Considering Steely Compassion
Lucinda Garthwaite, ILI Founder and Director
This week my family lost our dog, Izze, who’d arrived as a puppy and lived with us for well over fourteen years. Our kids grew up with this dog, and in many ways, so did we.
The morning after he died, I went out for my usual walk with our other dog Theo. It was a stunning morning, the field sunlit and sparkling from an overnight rain. Theo, who usually races off and back again, stayed just a few feet away, or so close I could walk with my hand on his head. All through that first walk with just one dog, I was teary.
What I was feeling, of course, was grief, a space in my sky ringed with love.
We’d been flooded with messages the night before, as family and friends affirmed our sadness, wished us all peace. Even those who don’t share our family’s attachment to dogs, or had recently suffered life-changing loss, who couldn’t be blamed for thinking, Really? A dog? To a person, they offered compassion.
Tenzin Gyatso, the Dalai Lama, and spiritual leader of Tibetan Buddhists, defines compassion as, “the wish to see others free from suffering.”[i] Joining moral and spiritual leaders throughout the course of human history, he also asserts that compassion is necessary, that humanity cannot survive without it.

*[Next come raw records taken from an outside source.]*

Relaxed structures from a DFT study of interstitial H in a stack of monoclinic HfO2(010) between Mo(110) electrodes with 5.6 more O per nm²

They can include metastable forms and reference structures, such as a clean host or a free molecule. Learned potentials proposed many of the starting structures, and made any amorphous part.

A periodic cell (HHf56Mo75O124), relaxed in r2SCAN:
256
Lattice="10.59 0 0 -1.6816 10.0883 0 -0.1836 -0.7258 30.254" pbc="T T T"
Mo 4.971 2.485 0.041
Mo 7.86 5.642 0.001
Mo 7.558 0.493 0.095
Mo 7.629 3.089 0.082
Mo -0.216 3.837 0.113
Mo -0.068 6.455 0.06
Mo 8.113 8.348 0.057
Mo 0.188 9.113 0.106
Mo 6.169 1.388 2.136
Mo 3.744 3.439 2.128
Mo 3.987 6.123 2.113
Mo 4.219 8.788 2.104
Mo 6.981 9.496 2.141
Mo 0.766 0.046 2.151
Mo 3.473 0.722 2.156
Mo 8.955 2.094 2.228
Mo 1.018 2.717 2.164
Mo 6.442 4.109 2.231
Mo 9.129 4.777 2.238
Mo 1.288 5.448 2.207
Mo 6.657 6.785 2.201
Mo -1.187 7.421 2.214
Mo 1.52 8.101 2.197
Mo 7.414 0.41 4.364
Mo 10.11 1.073 4.388
Mo 2.246 1.751 4.37
Mo 4.941 2.421 4.356
Mo 7.658 3.101 4.377
Mo -0.2 3.772 4.421
Mo 2.513 4.461 4.376
Mo 5.189 5.111 4.391
Mo 7.925 5.782 4.422
Mo 0.046 6.449 4.426
Mo 2.765 7.138 4.388
Mo 5.474 7.798 4.374
Mo 8.194 8.474 4.416
Mo 0.3 9.137 4.406
Mo 3.022 9.815 4.353
Mo 6.199 1.398 6.511
Mo 1.066 2.776 6.54
Mo 6.407 4.095 6.541
Mo 0.767 0.039 6.644
Mo 3.489 0.752 6.573
Mo 8.922 2.073 6.593
Mo 3.727 3.448 6.622
Mo 9.172 4.777 6.615
Mo 6.672 6.785 6.62
Mo 1.511 8.136 6.61
Mo 4.238 8.811 6.572
Mo 6.957 9.454 6.601
Mo 1.274 5.469 6.667
Mo 3.965 6.138 6.652
Mo -1.202 7.43 6.683
Mo 3.038 9.817 8.579
Mo 7.418 0.369 8.743
Mo 10.203 1.29 8.661
Mo 5.051 2.378 8.703
Mo 7.598 2.973 8.669
Mo 7.86 5.625 8.725
Mo 0.236 9.194 8.739
Mo 2.26 1.737 8.773
Mo -0.185 3.894 8.85
Mo 2.446 4.296 8.826
Mo 5.27 5.093 8.809
Mo 5.447 7.823 8.841
Mo 0.076 6.539 8.926
Mo 2.704 7.253 8.885
Mo 8.001 8.442 8.908
O 9.26 0.127 9.983
O 3.578 5.45 10.074
O 9.431 5.406 10.206
O -0.969 8.122 10.273
O 2.096 0.243 10.647
O -0.206 2.531 10.557
O 2.443 2.923 10.568
O 6.523 5.259 10.613
O 4.09 7.907 10.59
O 6.799 7.872 10.585
O 7.78 2.906 10.685
O 1.365 7.115 10.655
O 5.155 2.452 10.758
O 6.977 0.39 10.953
H 6.221 1.01 10.968
Hf 8.083 6.438 11.494
Hf 3.572 1.455 11.555
Hf 8.873 1.45 11.564
Hf 2.925 6.45 11.734
Hf 0.282 8.657 11.9
Hf 0.982 3.464 11.969
Hf 6.341 3.656 11.972
Hf 5.48 8.646 12.036
O 2.055 9.703 12.505
O 2.631 4.69 12.646
O 7.987 4.802 12.723
O 7.182 9.775 12.674
O -1.183 7.351 12.898
O 2.23 2.205 13.072
O -0.411 2.258 13.062
O 7.542 2.296 13.142
O 6.753 7.297 13.124
O 4.127 7.363 13.123
O 4.859 2.299 13.158
O 1.493 7.347 13.183
O 0.076 4.755 13.328
O 5.319 4.81 13.369
O -0.659 9.761 13.404
O 6.279 -0.3 13.53
Hf 3.672 3.695 14.144
Hf 8.969 3.704 14.124
Hf 8.172 8.71 14.08
Hf 2.862 8.766 14.179
Hf 0.16 6.443 14.546
Hf 0.971 1.363 14.595
Hf 6.259 1.443 14.597
Hf 5.47 6.455 14.607
O 9.844 0.34 15.227
O 4.498 0.395 15.244
O 9.027 5.41 15.24
O 3.721 5.419 15.255
O 2.398 2.792 15.591
O 7.706 2.821 15.626
O -1.045 7.84 15.642
O 6.894 7.858 15.614
O -0.238 2.803 15.677
O 5.041 2.841 15.734
O 1.591 7.863 15.656
O 4.236 7.858 15.71
O 1.077 5.397 16.017
O 1.884 0.362 16.09
O 7.173 0.389 16.102
O 6.38 5.394 16.056
Hf 8.931 1.421 16.719
Hf 2.804 6.471 16.738
Hf 8.107 6.471 16.721
Hf 3.625 1.439 16.757
Hf 1.047 3.676 17.151
Hf 6.354 3.672 17.181
Hf 0.222 8.703 17.16
Hf 5.521 8.73 17.168
O 3.642 -0.316 17.831
O 8.949 -0.316 17.816
O 2.791 4.72 17.816
O 8.097 4.732 17.823
O -0.371 2.288 18.194
O 4.922 2.283 18.227
O -1.205 7.34 18.182
O 4.084 7.335 18.214
O 2.268 2.294 18.275
O 7.576 2.286 18.281
O 1.44 7.323 18.289
O 6.738 7.33 18.274
O 0.153 4.732 18.642
O 1.007 -0.325 18.671
O 6.299 -0.327 18.68
O 5.443 4.734 18.66
Hf 3.703 3.693 19.324
Hf 9.002 3.684 19.311
Hf 2.864 8.725 19.323
Hf 8.165 8.726 19.314
Hf 0.993 1.412 19.751
Hf 6.294 1.419 19.76
Hf 0.159 6.458 19.76
Hf 5.446 6.476 19.752
O 4.552 0.368 20.427
O 9.843 0.375 20.407
O 3.702 5.428 20.411
O 9 5.427 20.398
O 2.427 2.805 20.794
O 7.719 2.817 20.78
O 1.582 7.863 20.796
O 6.873 7.871 20.784
O -0.223 2.815 20.86
O 5.069 2.814 20.869
O -1.063 7.857 20.866
O 4.227 7.853 20.895
O 1.067 5.412 21.243
O 6.353 5.428 21.237
O 1.902 0.377 21.259
O 7.202 0.376 21.255
Hf 3.644 1.418 21.911
Hf 8.941 1.434 21.905
Hf 2.799 6.478 21.925
Hf 8.09 6.483 21.898
Hf 1.068 3.66 22.337
Hf 6.354 3.689 22.324
Hf 0.227 8.721 22.345
Hf 5.506 8.728 22.354
O 3.638 -0.304 23.043
O 8.938 -0.298 23.021
O 2.805 4.729 22.997
O 8.098 4.74 22.967
O -0.351 2.275 23.376
O 4.925 2.287 23.373
O 7.577 2.296 23.418
O 1.434 7.332 23.431
O 4.07 7.348 23.43
O 6.724 7.336 23.435
O -1.211 7.353 23.382
O 2.287 2.286 23.478
O 6.262 -0.302 23.824
O 0.163 4.73 23.806
O 5.446 4.73 23.825
O 1.03 -0.309 23.859
Hf 3.701 3.681 24.483
Hf 9.004 3.699 24.455
Hf 2.873 8.766 24.537
Hf 8.188 8.755 24.476
Hf 6.273 1.451 24.91
Hf 0.167 6.441 24.908
Hf 5.458 6.453 24.936
Hf 1.034 1.4 24.993
O 3.733 5.366 25.63
O 9.009 5.43 25.567
O 9.956 0.321 25.691
O 4.612 0.365 25.733
O 7.682 2.876 25.886
O 1.6 7.805 25.918
O 6.933 7.871 25.908
O -0.266 2.816 25.984
O 5.08 2.828 26.008
O 2.381 2.88 25.991
O -1.019 7.857 26.082
O 4.254 7.779 26.178
O 7.3 0.338 26.257
O 1.032 5.411 26.432
O 6.401 5.477 26.414
O 2.091 0.365 26.472
Hf 8.879 1.519 27.035
Hf 2.787 6.368 27.122
Hf 8.162 6.507 27.122
Hf 3.683 1.672 27.151
Hf 0.303 8.655 27.432
Hf 5.685 8.762 27.372
Hf 6.418 3.744 27.513
Hf 0.871 3.619 27.584
O 8.084 4.833 28.221
O 7.387 2.185 28.314
O 8.703 -0.091 28.384
O 1.974 7.802 28.442
O -0.461 2.233 28.488
O 2.165 2.346 28.512
O 4.721 3.062 28.498
O 2.146 4.943 28.533
O 6.803 7.385 28.48
O -0.886 7.208 28.639
O 3.943 0.479 28.831
O 4.215 6.068 28.822
O 1.097 -0.271 28.922
O 4.493 8.795 29.025
Mo 9.92 0.382 30.071
Mo 2.117 1.006 30.203
Mo 2.182 3.664 30.23
Mo 5.012 4.462 30.163
Mo 2.48 6.345 30.163
Mo 5.388 7.071 30.171
Mo 2.662 8.997 30.182

A periodic cell (HHf56Mo75O124), relaxed in r2SCAN:
256
Lattice="10.59 0 0 -1.6816 10.0883 0 -0.1836 -0.7258 30.254" pbc="T T T"
Mo 4.974 2.496 0.044
Mo 7.856 5.649 0.004
Mo 7.562 0.505 0.096
Mo 7.632 3.099 0.083

Relaxed point defects in Cd4B6O13 (I-43m)

Each is one defect in a periodic cell, named by the atoms that it adds and removes. Nearby atoms may have rearranged, and its site needn't be the most stable one. Unless it was free, the lattice is the bulk crystal's, which may come from another functional.

B in place of one O atom (B25Cd16O51, charge -1, atomic moments summing to 1.3 μB), relaxed in r2SCAN:
92
Lattice="-7.8064 -7.8064 0 -7.8064 0 -7.8064 0 -7.8064 -7.8064" pbc="T T T"
Cd -9.146 -8.975 -14.45
Cd -14.278 -14.449 -14.449
Cd -10.478 -12.955 -12.954
Cd -12.947 -10.472 -12.952
O -8.987 -8.99 -12.219
O -6.626 -6.628 -12.218
O -11.709 -11.713 -11.712
B -7.831 -9.762 -11.728
B -9.753 -7.825 -11.735
B -5.862 -7.794 -11.736
B -7.784 -5.857 -11.728
O -6.698 -8.926 -11.271
O -8.917 -6.695 -11.27
O -10.528 -8.277 -10.57
O -5.089 -7.342 -10.571
Cd -12.947 -12.953 -10.471
Cd -10.478 -10.47 -10.47
O -8.286 -10.539 -10.538
O -7.329 -5.077 -10.541
B -7.831 -11.729 -9.76
B -11.67 -7.815 -9.767
B -3.947 -7.806 -9.768
B -7.784 -3.89 -9.761
Cd -6.605 -9.075 -9.074
Cd -9.011 -6.548 -9.072
Cd -9.146 -14.452 -8.973
O -8.987 -12.22 -8.988
Cd -14.28 -8.975 -8.974
O -12.101 -8.992 -8.99
O -3.516 -6.633 -8.986
O -6.627 -3.4 -8.989
O -6.698 -11.272 -8.925
O -4.41 -8.945 -8.944
O -11.206 -6.678 -8.94
O -8.916 -4.349 -8.922
O -10.528 -10.572 -8.276
O -5.088 -5.047 -8.276
B -9.754 -11.736 -7.824
B -5.862 -11.736 -7.793
B -11.67 -9.768 -7.814
B -3.947 -9.769 -7.805
O -7.806 -7.811 -7.81
B -11.669 -5.851 -7.803
B -3.947 -5.85 -7.812
B -9.753 -3.884 -7.793
B -5.863 -3.883 -7.824
O -5.088 -10.572 -7.341
O -10.527 -5.048 -7.341
O -2.803 -5.037 -7.336
O -5.007 -2.774 -7.336
O -8.917 -11.271 -6.694
O -11.206 -8.941 -6.677
O -4.41 -6.675 -6.674
O -6.698 -4.349 -6.693
O -6.626 -12.219 -6.627
O -3.517 -8.987 -6.631
O -12.1 -6.628 -6.627
O -8.985 -3.399 -6.63
Cd -9.01 -9.072 -6.546
Cd -6.605 -6.547 -6.545
B -7.784 -11.729 -5.856
B -7.831 -3.891 -5.857
B -11.668 -7.805 -5.85
B -3.947 -7.813 -5.849
Cd -2.655 -5.153 -5.151
Cd -5.156 -2.66 -5.151
O -7.329 -10.542 -5.076
O -8.287 -5.081 -5.08
O -5.089 -8.277 -5.046
O -10.527 -7.343 -5.047
O -2.804 -7.338 -5.035
O -0.477 -5.008 -5.006
O -7.332 -2.805 -5.008
O -5.004 -0.476 -5.035
O -8.915 -8.923 -4.348
O -6.698 -6.695 -4.347
B -7.784 -9.762 -3.888
B -9.753 -7.794 -3.883
B -5.863 -7.825 -3.881
B -7.831 -5.859 -3.89
O -3.904 -3.906 -3.905
O -6.627 -8.991 -3.398
O -8.986 -6.631 -3.397
O -5.007 -7.337 -2.773
O -7.332 -5.009 -2.804
O -0.476 -2.805 -2.803
O -2.804 -0.475 -2.776
Cd -5.155 -5.152 -2.659
Cd -2.654 -2.66 -2.658
O -5.004 -5.036 -0.475
O -2.804 -2.778 -0.473
B -0.001 -0.001 0

B in place of one O atom (B25Cd16O51, charge -3), loosely relaxed in r2SCAN:
92
Lattice="-7.8064 -7.8064 0 -7.8064 0 -7.8064 0 -7.8064 -7.8064" pbc="T T T"
Cd -14.415 -14.445 -14.452
Cd -8.999 -9.009 -14.422
Cd -10.471 -12.955 -12.953
Cd -12.953 -10.473 -12.952
O -9.031 -9.035 -12.163
O -6.588 -6.592 -12.175
O -11.706 -11.713 -11.714
B -7.841 -9.761 -11.713
B -9.758 -7.844 -11.716
B -5.857 -7.777 -11.719
B -7.773 -5.86 -11.721
O -6.71 -8.907 -11.275
O -8.902 -6.715 -11.274
Cd -12.954 -12.953 -10.473
Cd -10.47 -10.47 -10.47
O -8.266 -10.513 -10.514
O -10.518 -8.269 -10.52
O -5.098 -7.35 -10.525
O -7.347 -5.094 -10.525
B -7.841 -11.711 -9.76
B -11.708 -7.84 -9.759
B -3.905 -7.777 -9.76
B -7.774 -3.9 -9.758
Cd -6.555 -9.066 -9.069
Cd -9.054 -6.554 -9.07
Cd -9 -14.415 -9
O -9.03 -12.16 -9.032
Cd -14.415 -8.978 -8.969
O -12.16 -9.026 -9.025
O -3.461 -6.589 -9.029
O -6.589 -3.446 -9.025
O -6.709 -11.272 -8.908
O -4.35 -8.909 -8.907
O -11.26 -6.711 -8.907
O -8.902 -4.351 -8.903
O -10.52 -10.522 -8.269
O -5.098 -5.095 -8.27
B -9.759 -11.714 -7.842
B -5.857 -11.717 -7.776
B -11.707 -9.76 -7.839
B -3.906 -9.762 -7.775
O -7.805 -7.81 -7.808
B -0.038 -7.807 -7.804
B -11.707 -5.859 -7.778
B -3.906 -5.858 -7.842
B -9.758 -3.906 -7.775
B -5.857 -3.903 -7.842
O -5.096 -10.526 -7.348
O -10.521 -5.097 -7.347
O -2.826 -4.986 -7.344
O -4.984 -2.823 -7.34
O -8.904 -11.271 -6.713
O -11.26 -8.909 -6.71
O -4.351 -6.71 -6.709
O -6.708 -4.349 -6.71
O -6.59 -12.172 -6.592
O -3.46 -9.03 -6.588
O -12.159 -6.595 -6.593
O -9.028 -3.459 -6.586
Cd -9.055 -9.067 -6.548
Cd -6.555 -6.555 -6.549
B -7.774 -11.719 -5.858
B -11.707 -7.78 -5.858
B -3.906 -7.843 -5.857
B -7.84 -3.909 -5.857
Cd -2.645 -5.169 -5.168
Cd -5.167 -2.648 -5.165
O -7.347 -10.525 -5.091
O -5.1 -8.27 -5.093
O -10.519 -7.349 -5.095
O -8.267 -5.107 -5.104
O -2.827 -7.345 -4.985
O -0.469 -4.991 -4.992
O -7.342 -2.836 -4.978
O -4.983 -0.473 -4.989
O -8.9 -8.902 -4.344
O -6.71 -6.712 -4.343
B -7.773 -9.759 -3.895
B -9.758 -7.775 -3.901
B -5.858 -7.843 -3.898
B -7.842 -5.858 -3.905
O -3.903 -3.906 -3.905
O -9.031 -6.585 -3.454
O -6.587 -9.027 -3.44
O -4.984 -7.341 -2.821
O -7.343 -4.978 -2.833
O -0.469 -2.821 -2.818
O -2.826 -0.468 -2.825
Cd -5.167 -5.165 -2.647
Cd -2.644 -2.644 -2.642
O -4.983 -4.99 -0.472
O -2.825 -2.828 -0.467

B in place of one O atom (B25Cd16O51, charge +2, atomic moments summing to 0.8 μB), loosely relaxed in r2SCAN:
92
Lattice="-7.8064 -7.8064 0 -7.8064 0 -7.8064 0 -7.8064 -7.8064" pbc="T T T"
O -7.795 -7.8 -15.519
Cd -14.365 -14.366 -14.279
Cd -9.037 -9.037 -14.273
Cd -10.471 -12.963 -12.942
Cd -12.963 -10.477 -12.94
O -8.364 -8.342 -11.876
B -7.41 -7.406 -11.898
O -11.72 -11.724 -11.711
B -5.675 -8.102 -11.668
B -8.106 -5.671 -11.661
B -7.495 -9.96 -11.617
B -9.939 -7.503 -11.621
O -6.244 -9.388 -11.158
O -9.391 -6.235 -11.155
O -8.251 -10.578 -10.619
O -10.573 -8.248 -10.62
O -5.012 -7.372 -10.646
O -7.375 -5.002 -10.645
Cd -12.973 -12.969 -10.486
Cd -10.484 -10.483 -10.502
B -11.751 -7.806 -9.751
B -3.857 -7.81 -9.755
B -7.812 -3.853 -9.751
B -7.806 -11.757 -9.748
Cd -9.022 -14.413 -9.052
Cd -14.407 -9.019 -9.052
O -8.976 -12.205 -9.013
O -12.194 -8.981 -9.019
O -3.425 -6.635 -8.998
O -6.633 -3.425 -8.998
O -6.707 -11.268 -8.916
Cd -6.519 -9.094 -8.907
O -4.349 -8.913 -8.931
O -11.265 -6.708 -8.914
Cd -9.094 -6.521 -8.905
O -8.909 -4.353 -8.923
O -10.535 -10.538 -8.331
O -5.091 -5.09 -8.29
B -9.749 -11.695 -7.865
B -11.691 -9.75 -7.866
B -5.857 -11.726 -7.796
B -3.893 -9.772 -7.818
O -7.786 -7.781 -7.819
B -11.726 -5.859 -7.796
B -3.899 -5.856 -7.848
B -9.773 -3.893 -7.817
B -5.855 -3.897 -7.849
O -2.777 -5.013 -7.394
O -5.009 -2.778 -7.392
O -5.07 -10.552 -7.348
O -10.552 -5.072 -7.349
O -8.916 -11.219 -6.738
O -3.406 -8.987 -6.661
O -11.216 -8.916 -6.741
O -4.325 -6.67 -6.673
O -6.671 -4.324 -6.675
O -8.989 -3.406 -6.658
O -6.64 -12.198 -6.625
Cd -9.033 -9.033 -6.568
O -12.197 -6.642 -6.624
Cd -6.527 -6.527 -6.586
B -7.813 -11.677 -5.887
B -11.675 -7.816 -5.888
B -3.898 -7.84 -5.883
B -7.841 -3.899 -5.885
Cd -2.776 -5.099 -5.254
Cd -5.092 -2.782 -5.254
O -2.662 -7.402 -5.118
O -0.523 -5.043 -5.114
O -7.398 -2.665 -5.115
O -5.03 -0.535 -5.108
O -7.346 -10.575 -5.043
O -5.006 -8.277 -5.039
O -10.568 -7.347 -5.049
O -8.271 -5.011 -5.043
O -8.94 -8.94 -4.394
O -6.659 -6.66 -4.406
B -7.808 -9.74 -3.907
B -9.739 -7.806 -3.91
B -5.851 -7.795 -3.914
B -7.794 -5.853 -3.914
O -3.906 -3.911 -3.91
O -6.655 -8.94 -3.444
O -8.938 -6.657 -3.441
O -5.05 -7.31 -2.769
O -7.307 -5.05 -2.769
O -2.727 -0.477 -2.751
Cd -2.669 -2.666 -2.693
O -0.48 -2.72 -2.745
Cd -5.123 -5.125 -2.645
O -5.049 -5.05 -0.46
O -2.789 -2.789 -0.501

B in place of one O atom (B25Cd16O51, charge +4, atomic moments summing to 0.6 μB), loosely relaxed in r2SCAN:
92
Lattice="-7.8064 -7.8064 0 -7.8064 0 -7.8064 0 -7.8064 -7.8064" pbc="T T T"
O -15.544 -15.547 -15.565
Cd -9.091 -9.092 -14.726
Cd -14.405 -14.406 -14.147
Cd -10.47 -12.963 -12.999
Cd -12.963 -10.474 -12.995
O -8.832 -8.831 -12.178
B -7.788 -7.791 -11.886
O -11.695 -11.701 -11.788
B -8.11 -10.123 -11.803
B -10.123 -8.112 -11.804
B -5.413 -7.963 -11.607
B -7.954 -5.413 -11.602
O -6.7 -8.44 -11.27
O -8.42 -6.701 -11.26
O -4.801 -7.229 -10.66
O -7.225 -4.791 -10.658
O -8.356 -10.537 -10.566
O -10.537 -8.355 -10.566
Cd -12.852 -12.855 -10.418
Cd -10.659 -10.66 -10.3
B -7.83 -11.763 -9.731
B -11.764 -7.83 -9.732
B -3.743 -7.772 -9.701
B -7.771 -3.739 -9.7
Cd -8.95 -14.374 -9.06
Cd -14.37 -8.946 -9.063
O -8.988 -12.177 -8.968
O -6.715 -11.247 -8.951
Cd -6.545 -9.08 -8.955
O -12.173 -8.992 -8.972
O -4.365 -8.916 -8.999
O -11.247 -6.716 -8.951
O -8.914 -4.369 -8.998
O -3.349 -6.647 -8.891
Cd -9.08 -6.55 -8.949
O -6.651 -3.345 -8.885
O -5.005 -5.002 -8.288
O -10.539 -10.541 -8.222
B -3.926 -9.776 -7.852
B -9.775 -3.927 -7.854
B -9.735 -11.692 -7.775
B -5.872 -11.744 -7.808
B -11.69 -9.735 -7.775
O -7.778 -7.782 -7.846
B -11.745 -5.873 -7.81
B -3.864 -5.826 -7.795
B -5.826 -3.861 -7.794
O -5.078 -10.561 -7.392
O -10.56 -5.08 -7.397
O -2.736 -5.016 -7.302
O -5.013 -2.735 -7.298
O -8.909 -11.194 -6.68
O -11.189 -8.904 -6.686
O -3.444 -8.939 -6.712
O -8.939 -3.447 -6.713
O -6.666 -12.2 -6.628
Cd -8.995 -8.999 -6.567
O -12.198 -6.664 -6.627
Cd -6.568 -6.569 -6.573
O -4.358 -6.618 -6.65
O -6.617 -4.358 -6.648
B -7.794 -11.617 -5.879
B -11.615 -7.795 -5.881
B -3.988 -7.822 -5.937
B -7.822 -3.987 -5.936
Cd -2.788 -5.151 -5.186
Cd -5.152 -2.797 -5.183
O -5.09 -8.284 -5.12
O -8.28 -5.092 -5.12
O -7.325 -10.554 -5.015
O -2.817 -7.4 -5.014
O -10.552 -7.325 -5.017
O -0.507 -4.987 -5.022
O -7.401 -2.816 -5.015
O -4.982 -0.516 -5.023
O -8.92 -8.918 -4.39
O -6.621 -6.62 -4.373
B -7.788 -9.696 -3.89
B -9.697 -7.786 -3.891
B -5.853 -7.795 -3.937
B -7.795 -5.853 -3.935
O -3.905 -3.912 -3.87
O -6.638 -8.913 -3.441
O -8.913 -6.639 -3.437
O -4.985 -7.344 -2.816
O -7.343 -4.984 -2.815
Cd -2.647 -2.648 -2.704
O -0.46 -2.634 -2.693
O -2.64 -0.46 -2.697
Cd -5.168 -5.168 -2.65
O -5.072 -5.071 -0.469
O -2.768 -2.768 -0.499

B in place of one O atom (B25Cd16O51, charge -2, atomic moments summing to 0.6 μB), relaxed in r2SCAN:
92
Lattice="-7.8064 -7.8064 0 -7.8064 0 -7.8064 0 -7.8064 -7.8064" pbc="T T T"
Cd -9.094 -8.887 -14.484
Cd -14.385 -14.412 -14.359
Cd -12.955 -10.472 -12.952
Cd -10.484 -12.952 -12.95
O -8.999 -9.001 -12.209
O -6.594 -6.599 -12.148
O -11.72 -11.713 -11.712
B -7.839 -9.761 -11.724
B -9.754 -7.835 -11.727
B -5.856 -7.789 -11.707
B -7.78 -5.856 -11.703
O -6.708 -8.918 -11.258
O -8.914 -6.702 -11.267
Cd -12.955 -12.955 -10.472
Cd -10.483 -10.473 -10.473
O -8.289 -10.543 -10.532
O -10.519 -8.273 -10.547
O -5.089 -7.351 -10.531
O -7.348 -5.093 -10.514
B -7.84 -11.739 -9.757
B -11.697 -7.837 -9.765
B -3.927 -7.797 -9.759
B -7.779 -3.899 -9.757
Cd -6.586 -9.075 -9.062
Cd -14.384 -9.013 -9.062
Cd -9.051 -6.543 -9.064
O -8.996 -12.236 -8.998
O -12.134 -9.026 -9.025
O -3.479 -6.618 -9
O -6.6 -3.439 -9.014
Cd -9.095 -14.537 -8.939
O -6.71 -11.271 -8.913
O -4.385 -8.928 -8.924
O -11.246 -6.703 -8.913
O -8.912 -4.34 -8.912
O -10.517 -10.557 -8.275
O -5.093 -5.079 -8.272
B -9.753 -11.742 -7.837
B -5.858 -11.723 -7.785
B -11.697 -9.768 -7.837
B -3.927 -9.763 -7.793
B -15.476 -7.809 -7.806
O -7.817 -7.811 -7.809
B -11.697 -5.852 -7.78
B -3.928 -5.856 -7.824
B -9.753 -3.878 -7.78
B -5.858 -3.897 -7.833
O -5.092 -10.541 -7.346
O -10.518 -5.062 -7.341
O -2.815 -5.02 -7.334
O -4.992 -2.809 -7.339
O -8.913 -11.281 -6.705
O -11.245 -8.917 -6.704
O -4.385 -6.692 -6.694
O -6.71 -4.349 -6.704
O -6.599 -12.18 -6.603
Cd -9.051 -9.077 -6.554
O -3.479 -9.001 -6.617
O -12.134 -6.594 -6.592
Cd -6.587 -6.545 -6.555
O -8.995 -3.383 -6.62
B -7.779 -11.72 -5.859
B -11.696 -7.783 -5.852
B -3.928 -7.823 -5.858
B -7.84 -3.881 -5.861
Cd -2.64 -5.156 -5.155
Cd -5.155 -2.649 -5.163
O -7.348 -10.526 -5.103
O -5.091 -8.27 -5.087
O -10.52 -7.345 -5.068
O -8.29 -5.077 -5.086
O -2.813 -7.337 -5.014
O -0.462 -4.995 -4.988
O -7.329 -2.808 -4.998
O -4.99 -0.472 -4.995
O -8.913 -8.916 -4.351
O -6.708 -6.702 -4.359
B -7.78 -9.763 -3.913
B -9.754 -7.785 -3.89
B -5.857 -7.831 -3.91
B -7.839 -5.859 -3.894
O -3.902 -3.907 -3.905
O -6.595 -9.02 -3.468
O -8.998 -6.619 -3.408
O -4.992 -7.343 -2.815
O -7.329 -5.005 -2.813
O -0.462 -2.818 -2.823
O -2.812 -0.476 -2.796
Cd -2.64 -2.657 -2.656
Cd -5.155 -5.165 -2.649
O -4.99 -5.002 -0.472
O -2.814 -2.793 -0.476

It seems to me the reason is clear: To not have compassion is to wish suffering on others. That will never result in more people thriving or ever more peace.
So, I try to practice compassion, aware of the myth that practice makes perfect. Practice is merely trying and failing, and trying again. Practice makes change, and change is all I can hope for.
It’s not hard to practice compassion for people like me, or for those of whom I’m not afraid. But when I perceive threats to the shape of my life, my ability to work, be housed and healthy, walk safely outside of my home, and care for the people I love? When I see threats to the moral and civic artifacts – like legal rights, laws, and learning – that make all that possible well beyond me?
I’ll be honest; practicing compassion in the face of any of that is really, really hard. No wonder the Dalai Lama calls compassion, “a sign of strength.”[ii]
This week I’ve considered compassionate practice on a continuum, from soft to steely. Offered to those I love and care about, in whose beliefs and actions I perceive no threat, compassion is hardly an effort. The more threatening our differences, the steelier my compassion must become.
Steely compassion may seem like an oxymoron, because soft compassion is often mistaken for the only kind. Steely compassion is not so feel-good, and it’s what is required when faced with threats, and for those who do wish suffering on others, for those who act on that wish.
Compassion can hold determined resistance to violence, greed, and repression. It does not require “playing nice.” There is room for rage in a world of compassion. But if in my resistance and even my rage I do not stop at wishing aloud for the suffering of others, or worse, if I act on that wish – then I am part of the problem.
Please don’t get me wrong, I believe in the power of soft compassion; it’s getting me through this week, and has held me through far sharper griefs. And if I choose to align myself with a more thriving and peaceful world, then neglecting to practice steely compassion is a luxury I cannot afford
[i] From his 1989 Nobel prize speech.